Apr 28, 2025   |   by Catha Mayor & Rusty Spydell

Dartmouth Engineering is combining videoconferencing technology with wifi-enabled robots to enhance the learning experience of students in their online Master of Engineering (MEng) in Computer Engineering program.

"We're excited that we are able to offer online students a 'Thayer-style' team project that allows them to interact with students on campus and work with actual hardware," said Assistant Professor of Engineering and Director of Instructional Labs Michael Kokko, who teaches Distributed Computing in the online MEng program.

Dartmouth online Master of Engineering (MEng) student, Eddy Fabery, shares his experience with the course's unique hands-on approach to learning complex computing theories and their real-world applications. (Video by Rusty Spydell)

Undergraduate engineering students helped design and build the robots that operate using Go programming language code written by the online master's students.

"Each robot communicates over wifi with a dedicated Raspberry Pi computer," explained Kokko. "Students access the 'maze cluster' remotely to download and run the code and can Zoom in to the maze room to interact with me and my TAs during live maze sessions."

The final project presentation and demo event was open to the on-campus community with the online students presenting via Zoom. (Photo by Michael Kokko)

The goal is to write code that will fully map an unknown maze.

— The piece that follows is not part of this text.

First-principles data

Within r2SCAN, Ag4SnSb [P4/mmm] (+1.5% biaxial strain in the (110) plane) is found to have an a-axis length of 3.772 Å, a lattice parameter c of 8.672 Å, a crystallographic density Dx of 9.050 g/cm^3, a nearest-neighbor distance averaged over all atoms of 2.878 Å, a shortest Sn–neighbor distance in the first coordination shell of 2.866 Å and a longest Sn–neighbour distance in the first coordination sphere of 3.075 Å. ZnAg₂Sr [R-3m] was studied in r2SCAN, where its a-axis length equals 4.573 Å, its lattice parameter c equals 16.07 Å, its crystallographic density Dx equals 6.311 g/cm^3 and its nearest-neighbor distance averaged over all atoms equals 2.822 Å. NiCaSi₂ [P6₃/mmc] was studied in r2SCAN, where its a-axis length equals 3.857 Å, its lattice parameter c equals 10.69 Å, its crystallographic density Dx equals 3.736 g/cm^3 and its nearest-neighbor distance averaged over all atoms equals 2.492 Å. Within r2SCAN, InGa4P2As3 [R3m] is found to have an a-axis length of 4.009 Å, a lattice parameter c of 49.19 Å, a crystallographic density Dx of 4.949 g/cm^3 and a nearest-neighbor distance averaged over all atoms of 2.417 Å. AuLiCuPSe4 [I-4] (+1% uniaxial strain along [001]) was studied in HSE06, where its a-axis length equals 5.736 Å, its lattice parameter c equals 10.92 Å, its crystallographic density Dx equals 5.679 g/cm^3, its nearest-neighbor distance averaged over all atoms equals 2.344 Å, its shortest Cu–neighbor distance in the first coordination shell equals 2.427 Å and its longest Cu–neighbour distance in the first coordination sphere equals 2.427 Å. Within r2SCAN, InAuZr [F-43m] is found to have an a-axis length of 6.468 Å, a crystallographic density Dx of 9.895 g/cm^3 and a nearest-neighbor distance averaged over all atoms of 2.801 Å. AuLaSe₂ [Pnnm] ((010) plane strained biaxially by -3%) was studied in HSE06, where its a-axis length equals 6.393 Å, its cell length b equals 7.887 Å, its lattice parameter c equals 4.475 Å, its crystallographic density Dx equals 7.268 g/cm^3, its nearest-neighbor distance averaged over all atoms equals 2.581 Å and its shortest La–neighbor distance in the first coordination shell equals 3.010 Å. TaLaBa₂O₆ [P2₁/c] was studied in r2SCAN, where its a-axis length equals 6.160 Å, its cell length b equals 6.099 Å, its lattice parameter c equals 10.54 Å, its crystallographic density Dx equals 7.082 g/cm^3, its nearest-neighbor distance averaged over all atoms equals 2.180 Å and its ∠(a, c) of the conventional cell equals 125.2 deg. SnInAu [F-43m] was studied in r2SCAN, where its a-axis length equals 6.638 Å, its crystallographic density Dx equals 9.776 g/cm^3, its nearest-neighbor distance averaged over all atoms equals 2.874 Å and its min. NN distance for Au equals 2.874 Å. Within r2SCAN, IrPt2Al2 [C2/m] is found to have an a-axis length of 7.113 Å, a cell length b of 4.109 Å, a lattice parameter c of 5.170 Å, a crystallographic density Dx of 13.99 g/cm^3, a nearest-neighbor distance averaged over all atoms of 2.515 Å and an avg. distance from Ir to its 6 NNs of 2.544 Å. Within r2SCAN, Mn₂B [I4/mcm] is found to have an a-axis length of 5.022 Å, a lattice parameter c of 4.070 Å, a crystallographic density Dx of 7.811 g/cm^3, a nearest-neighbor distance averaged over all atoms of 2.110 Å, a shortest B–neighbor distance in the first coordination shell of 2.035 Å and a longest B–neighbour distance in the first coordination sphere of 2.147 Å. Experiment gives it a = 5.148, c = 4.208 Å (CuAl2 type, X-ray diffraction) and a density of 7.2 g/cm³ (tetragonal, 298 K). Sn₂InAu [P4/mmm] was studied in r2SCAN, where its a-axis length equals 3.412 Å, its lattice parameter c equals 8.397 Å, its crystallographic density Dx equals 9.331 g/cm^3 and its nearest-neighbor distance averaged over all atoms equals 3.102 Å. Within r2SCAN, CoPt2Cu [C2/m] is found to have an a-axis length of 4.686 Å, a cell length b of 2.705 Å, a lattice parameter c of 8.689 Å, a crystallographic density Dx of 15.72 g/cm^3, a nearest-neighbor distance averaged over all atoms of 2.637 Å and an avg. distance from Cu to its 12 NNs of 2.685 Å. TlMoOCl₄ [C2] was studied in r2SCAN+rVV10, where its a-axis length equals 11.80 Å, its cell length b equals 4.043 Å, its lattice parameter c equals 7.333 Å, its crystallographic density Dx equals 4.617 g/cm^3, its nearest-neighbor distance averaged over all atoms equals 2.287 Å and its ∠(a, c) of the conventional cell equals 109.6 deg. BeS [P42/mnm] was studied in HSE06, where its a-axis length equals 5.894 Å, its lattice parameter c equals 3.448 Å, its crystallographic density Dx equals 2.278 g/cm^3, its nearest-neighbor distance averaged over all atoms equals 2.082 Å and its avg. distance from S to its 4 NNs equals 2.104 Å. Experiment gives BeS (ZnS type, F-43m) a density of 2.36 g/cm³. AlBN₂ [R3m] (at 20 GPa) was studied in r2SCAN, where its a-axis length equals 2.779 Å, its lattice parameter c equals 27.40 Å, its crystallographic density Dx equals 3.579 g/cm^3, its nearest-neighbor distance averaged over all atoms equals 1.623 Å, its shortest N–neighbor distance in the first coordination shell equals 1.497 Å and its longest N–neighbour distance in the first coordination sphere equals 1.834 Å.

All four robots need to communicate with each other to share information that they sense (i.e. wall locations). The code needs to be robust to server failures, such as if a robot stops working and then restarts. "Essentially, they're applying principles of distributed computing that we've explored throughout the term with short video lectures, guided programming exercises, and two programming labs," said Kokko.

At the start of the term, Kokko provided a maze simulator in Go that the students used to test their distributed maze mapping code, first with a single simulated robot, then with multiple agents. The simulator has a graphical interface that runs on the students' own computers, on the maze cluster in the classroom, and in the Coursera virtual lab Linux environment. "That way we can ensure that everyone in the course has a consistent lab experience regardless of their personal computer hardware, etc," added Kokko.